Stephen Hawes should really follow the OpenPnP discussion group and use the testing version. I really can't believe this!

  1. The point pattern lens calibration (0:35) is obsolete. Instead we've added Tony Luken's fully automated Advanced Camera Calibration featuring not only lens distortion compensation, but also camera tilt compensation.
  2. The automatic Units per Pixel calibration (1:39) that he talks about as "down the road" is also already integrated in the automatic Issues & Solutions preliminary calibration (and refined in the above-mentioned Advanced calibration). Plus we also do it in 3D, so the Units per Pixel will be right on different Z levels, such as mounted feeders etc., i.e. at different camera distances! All automated and available right now in OpenPnP.
  3. The automatic exposure calibration (2:16) is a valid idea. But it should be verified, taking the OCR labels of various new feeders classes into consideration, i.e. to check if those can't be brighter (conversely, the silk-screen seems half transparent). Plus such a rig should support our new automatic white balance calibration.
  4. The automatic precision nozzle tip to camera offset calibration (2:56) that is announced but "down the road" is also already implemented in Issues & Solutions, using the confetti method.
    Frankly, I doubt his method will work with edges at plus/minus 45° angles. Users then need to set the outer tip diameter manually, not only a pain, but also a source of error. If there were three or better four edges at 90° steps, it could work, because then you can cancel out the nozzle tip diameter. This would also cancel out the typically large manufacturing tolerances of such PCB edges, at least relatively to each other, there might still be an absolute error relative to the homing fiducial.

Shipping the machine with a calibration rig is certainly a very good idea, but LumenPnP should really adopt our ways in the OpenPnP software and/or start talking with us if they think their ideas are better.

I'm very open there, but really? Following our project closely and using and understanding the testing version is a MUST!

Task item: List every time given in parentheses in the text on OpenPnP calibration, together with the calibration named right before it.

Extracted records:
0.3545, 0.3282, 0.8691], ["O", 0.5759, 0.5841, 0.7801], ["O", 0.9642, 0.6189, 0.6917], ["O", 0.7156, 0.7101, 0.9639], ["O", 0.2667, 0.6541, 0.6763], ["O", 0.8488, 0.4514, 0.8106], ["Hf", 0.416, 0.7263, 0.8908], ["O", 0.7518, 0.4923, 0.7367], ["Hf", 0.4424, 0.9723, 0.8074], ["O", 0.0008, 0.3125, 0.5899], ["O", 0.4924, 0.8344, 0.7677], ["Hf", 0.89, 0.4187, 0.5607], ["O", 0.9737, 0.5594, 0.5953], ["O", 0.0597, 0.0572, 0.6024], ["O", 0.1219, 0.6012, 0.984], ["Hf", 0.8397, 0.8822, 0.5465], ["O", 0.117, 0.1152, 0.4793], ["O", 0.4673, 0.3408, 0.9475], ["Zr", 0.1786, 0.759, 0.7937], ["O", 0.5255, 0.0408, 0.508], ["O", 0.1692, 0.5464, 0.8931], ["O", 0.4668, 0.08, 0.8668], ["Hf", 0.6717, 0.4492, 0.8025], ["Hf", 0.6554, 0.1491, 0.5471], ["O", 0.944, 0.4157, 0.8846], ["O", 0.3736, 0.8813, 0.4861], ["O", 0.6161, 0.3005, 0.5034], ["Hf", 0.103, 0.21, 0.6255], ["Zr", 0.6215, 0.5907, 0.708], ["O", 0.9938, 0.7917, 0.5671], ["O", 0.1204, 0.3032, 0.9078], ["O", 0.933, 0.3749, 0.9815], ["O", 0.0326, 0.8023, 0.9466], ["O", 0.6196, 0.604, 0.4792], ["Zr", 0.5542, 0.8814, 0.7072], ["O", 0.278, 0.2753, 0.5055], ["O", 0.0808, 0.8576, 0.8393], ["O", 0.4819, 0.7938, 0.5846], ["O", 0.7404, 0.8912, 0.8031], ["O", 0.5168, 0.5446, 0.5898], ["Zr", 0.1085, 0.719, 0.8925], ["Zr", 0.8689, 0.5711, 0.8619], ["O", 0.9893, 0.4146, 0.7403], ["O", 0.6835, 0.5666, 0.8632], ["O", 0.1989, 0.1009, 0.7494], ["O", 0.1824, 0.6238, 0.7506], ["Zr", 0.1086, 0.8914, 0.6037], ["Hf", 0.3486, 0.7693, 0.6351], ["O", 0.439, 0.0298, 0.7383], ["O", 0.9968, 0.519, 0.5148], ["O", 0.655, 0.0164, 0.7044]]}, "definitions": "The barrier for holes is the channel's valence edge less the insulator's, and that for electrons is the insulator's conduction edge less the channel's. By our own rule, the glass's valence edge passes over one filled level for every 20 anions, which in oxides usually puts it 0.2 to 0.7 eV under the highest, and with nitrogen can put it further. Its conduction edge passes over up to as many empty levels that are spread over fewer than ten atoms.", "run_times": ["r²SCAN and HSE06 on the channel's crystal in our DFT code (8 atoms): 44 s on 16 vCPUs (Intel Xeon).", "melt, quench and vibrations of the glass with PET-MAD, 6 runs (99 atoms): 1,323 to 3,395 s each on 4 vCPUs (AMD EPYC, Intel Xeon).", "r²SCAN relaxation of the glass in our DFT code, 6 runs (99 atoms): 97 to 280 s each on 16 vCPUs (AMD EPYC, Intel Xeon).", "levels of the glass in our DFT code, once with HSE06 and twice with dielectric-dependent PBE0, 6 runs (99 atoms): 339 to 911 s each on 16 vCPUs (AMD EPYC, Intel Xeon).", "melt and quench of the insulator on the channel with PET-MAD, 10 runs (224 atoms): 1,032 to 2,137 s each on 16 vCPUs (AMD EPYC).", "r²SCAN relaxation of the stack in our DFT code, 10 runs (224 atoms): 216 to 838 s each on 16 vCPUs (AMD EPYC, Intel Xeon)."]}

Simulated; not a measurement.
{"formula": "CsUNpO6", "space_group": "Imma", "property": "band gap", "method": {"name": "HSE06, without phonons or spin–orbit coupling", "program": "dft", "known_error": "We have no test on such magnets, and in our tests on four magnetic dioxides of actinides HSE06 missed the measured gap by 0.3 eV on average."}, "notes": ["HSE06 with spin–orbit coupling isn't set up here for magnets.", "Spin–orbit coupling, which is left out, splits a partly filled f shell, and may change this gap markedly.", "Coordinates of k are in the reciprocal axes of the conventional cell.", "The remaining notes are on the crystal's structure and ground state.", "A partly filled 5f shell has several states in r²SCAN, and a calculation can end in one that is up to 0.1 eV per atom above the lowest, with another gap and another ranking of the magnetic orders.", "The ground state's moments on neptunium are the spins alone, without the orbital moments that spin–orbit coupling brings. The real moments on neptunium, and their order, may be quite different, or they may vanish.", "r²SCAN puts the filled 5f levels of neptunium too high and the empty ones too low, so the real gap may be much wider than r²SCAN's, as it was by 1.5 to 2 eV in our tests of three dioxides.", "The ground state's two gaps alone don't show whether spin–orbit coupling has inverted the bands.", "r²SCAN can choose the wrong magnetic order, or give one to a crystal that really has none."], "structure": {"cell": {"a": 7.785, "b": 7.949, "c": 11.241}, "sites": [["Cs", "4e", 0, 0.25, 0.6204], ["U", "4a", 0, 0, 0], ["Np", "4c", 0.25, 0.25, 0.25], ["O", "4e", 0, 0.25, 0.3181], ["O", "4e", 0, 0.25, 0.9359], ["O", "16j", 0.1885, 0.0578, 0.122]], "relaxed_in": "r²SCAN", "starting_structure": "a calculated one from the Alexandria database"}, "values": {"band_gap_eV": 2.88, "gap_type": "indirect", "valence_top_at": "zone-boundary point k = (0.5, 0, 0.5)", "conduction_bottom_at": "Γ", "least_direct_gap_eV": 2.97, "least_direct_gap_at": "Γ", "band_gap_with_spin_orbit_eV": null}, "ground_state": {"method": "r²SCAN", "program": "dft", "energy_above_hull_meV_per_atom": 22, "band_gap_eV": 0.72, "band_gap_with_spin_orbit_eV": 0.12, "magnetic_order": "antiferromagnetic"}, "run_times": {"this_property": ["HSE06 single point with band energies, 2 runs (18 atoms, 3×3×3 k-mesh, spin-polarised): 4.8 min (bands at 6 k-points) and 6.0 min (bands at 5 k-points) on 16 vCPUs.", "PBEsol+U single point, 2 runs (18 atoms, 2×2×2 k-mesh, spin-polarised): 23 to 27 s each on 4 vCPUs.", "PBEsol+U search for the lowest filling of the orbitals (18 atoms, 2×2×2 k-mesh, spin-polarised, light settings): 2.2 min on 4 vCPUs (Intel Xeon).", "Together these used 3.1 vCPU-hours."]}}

* * *

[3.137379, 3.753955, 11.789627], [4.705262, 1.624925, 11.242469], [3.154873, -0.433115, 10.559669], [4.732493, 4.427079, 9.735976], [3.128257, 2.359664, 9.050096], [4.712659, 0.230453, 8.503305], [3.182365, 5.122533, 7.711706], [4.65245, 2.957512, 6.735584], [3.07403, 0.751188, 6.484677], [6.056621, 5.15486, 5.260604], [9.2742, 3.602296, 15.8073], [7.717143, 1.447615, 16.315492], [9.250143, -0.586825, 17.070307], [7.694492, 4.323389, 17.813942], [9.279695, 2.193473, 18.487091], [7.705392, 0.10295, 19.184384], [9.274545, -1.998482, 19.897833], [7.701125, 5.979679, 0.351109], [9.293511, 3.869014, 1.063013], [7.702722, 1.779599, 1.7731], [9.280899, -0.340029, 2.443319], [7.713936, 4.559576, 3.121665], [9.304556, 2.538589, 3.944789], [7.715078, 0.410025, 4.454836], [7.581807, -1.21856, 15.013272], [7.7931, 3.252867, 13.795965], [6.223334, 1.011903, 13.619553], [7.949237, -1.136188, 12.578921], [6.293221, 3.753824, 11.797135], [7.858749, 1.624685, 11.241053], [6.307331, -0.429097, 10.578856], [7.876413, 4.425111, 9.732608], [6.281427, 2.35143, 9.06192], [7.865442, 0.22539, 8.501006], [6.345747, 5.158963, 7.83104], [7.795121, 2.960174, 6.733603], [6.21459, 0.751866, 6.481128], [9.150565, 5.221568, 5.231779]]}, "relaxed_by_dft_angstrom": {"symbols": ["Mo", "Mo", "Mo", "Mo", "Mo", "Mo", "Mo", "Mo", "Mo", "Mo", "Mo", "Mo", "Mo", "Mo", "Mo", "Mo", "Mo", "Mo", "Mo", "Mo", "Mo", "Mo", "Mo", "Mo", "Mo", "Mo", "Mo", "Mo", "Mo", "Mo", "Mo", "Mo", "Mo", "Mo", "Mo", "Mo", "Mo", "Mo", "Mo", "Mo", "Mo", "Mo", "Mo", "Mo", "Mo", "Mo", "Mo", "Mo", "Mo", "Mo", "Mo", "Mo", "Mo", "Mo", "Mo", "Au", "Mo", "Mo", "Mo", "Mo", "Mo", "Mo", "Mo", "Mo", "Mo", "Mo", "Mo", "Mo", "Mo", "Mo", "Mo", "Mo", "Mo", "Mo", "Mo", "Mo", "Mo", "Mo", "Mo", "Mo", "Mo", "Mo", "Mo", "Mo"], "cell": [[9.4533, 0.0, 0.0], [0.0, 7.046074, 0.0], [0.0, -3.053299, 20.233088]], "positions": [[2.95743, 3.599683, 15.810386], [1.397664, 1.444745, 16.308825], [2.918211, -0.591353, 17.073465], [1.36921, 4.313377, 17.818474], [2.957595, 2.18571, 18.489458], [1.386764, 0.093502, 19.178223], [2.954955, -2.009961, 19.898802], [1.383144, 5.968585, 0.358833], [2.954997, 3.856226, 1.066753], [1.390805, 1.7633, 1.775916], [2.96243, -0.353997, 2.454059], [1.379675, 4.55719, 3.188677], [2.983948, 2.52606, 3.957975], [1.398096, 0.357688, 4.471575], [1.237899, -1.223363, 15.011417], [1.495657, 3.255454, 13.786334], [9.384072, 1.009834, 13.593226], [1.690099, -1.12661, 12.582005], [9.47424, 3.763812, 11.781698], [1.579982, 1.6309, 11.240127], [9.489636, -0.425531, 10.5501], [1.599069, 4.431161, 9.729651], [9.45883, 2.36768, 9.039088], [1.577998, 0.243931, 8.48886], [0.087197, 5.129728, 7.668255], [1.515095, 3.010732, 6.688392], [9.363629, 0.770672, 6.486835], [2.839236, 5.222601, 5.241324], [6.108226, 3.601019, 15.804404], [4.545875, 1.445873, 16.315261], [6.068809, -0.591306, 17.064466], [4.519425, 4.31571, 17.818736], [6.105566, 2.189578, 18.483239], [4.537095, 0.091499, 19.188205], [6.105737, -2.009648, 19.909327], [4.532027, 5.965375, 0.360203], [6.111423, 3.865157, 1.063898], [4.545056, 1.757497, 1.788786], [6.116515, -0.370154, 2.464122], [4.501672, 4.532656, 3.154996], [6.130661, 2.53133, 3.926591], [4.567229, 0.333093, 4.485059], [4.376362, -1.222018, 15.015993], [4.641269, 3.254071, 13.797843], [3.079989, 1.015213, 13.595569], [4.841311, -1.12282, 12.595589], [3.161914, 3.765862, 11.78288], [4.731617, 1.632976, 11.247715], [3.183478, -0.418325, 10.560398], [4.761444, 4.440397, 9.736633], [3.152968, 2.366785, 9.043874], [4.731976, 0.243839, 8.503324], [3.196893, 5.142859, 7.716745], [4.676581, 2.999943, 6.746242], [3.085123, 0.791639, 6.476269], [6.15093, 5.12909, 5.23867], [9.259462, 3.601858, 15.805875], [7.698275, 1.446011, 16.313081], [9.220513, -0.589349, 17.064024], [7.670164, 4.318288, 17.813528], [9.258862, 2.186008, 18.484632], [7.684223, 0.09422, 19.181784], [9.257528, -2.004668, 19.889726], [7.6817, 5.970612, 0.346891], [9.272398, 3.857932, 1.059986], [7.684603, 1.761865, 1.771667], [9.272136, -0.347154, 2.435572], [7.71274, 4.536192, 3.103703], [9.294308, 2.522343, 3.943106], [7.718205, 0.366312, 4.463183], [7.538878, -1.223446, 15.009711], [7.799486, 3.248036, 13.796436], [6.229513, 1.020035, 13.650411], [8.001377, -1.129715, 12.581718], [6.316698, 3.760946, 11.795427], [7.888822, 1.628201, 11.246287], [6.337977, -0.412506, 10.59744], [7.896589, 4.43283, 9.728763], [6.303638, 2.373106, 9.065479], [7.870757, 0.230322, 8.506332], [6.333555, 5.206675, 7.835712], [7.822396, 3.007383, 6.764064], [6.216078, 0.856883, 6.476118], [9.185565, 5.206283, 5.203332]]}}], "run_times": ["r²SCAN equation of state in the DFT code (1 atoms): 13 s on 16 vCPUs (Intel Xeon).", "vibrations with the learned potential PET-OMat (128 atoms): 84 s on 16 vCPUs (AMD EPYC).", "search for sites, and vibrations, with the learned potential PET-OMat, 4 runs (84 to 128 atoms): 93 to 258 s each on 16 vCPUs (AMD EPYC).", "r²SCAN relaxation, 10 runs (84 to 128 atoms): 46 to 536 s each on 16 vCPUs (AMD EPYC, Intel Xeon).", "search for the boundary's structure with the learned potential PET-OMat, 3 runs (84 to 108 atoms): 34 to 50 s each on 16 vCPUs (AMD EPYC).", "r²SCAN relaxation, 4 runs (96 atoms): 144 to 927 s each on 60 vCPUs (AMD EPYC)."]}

Task result:
- 0:35: point pattern lens calibration
- 1:39: automatic Units per Pixel calibration
- 2:16: automatic exposure calibration
- 2:56: automatic precision nozzle tip to camera offset calibration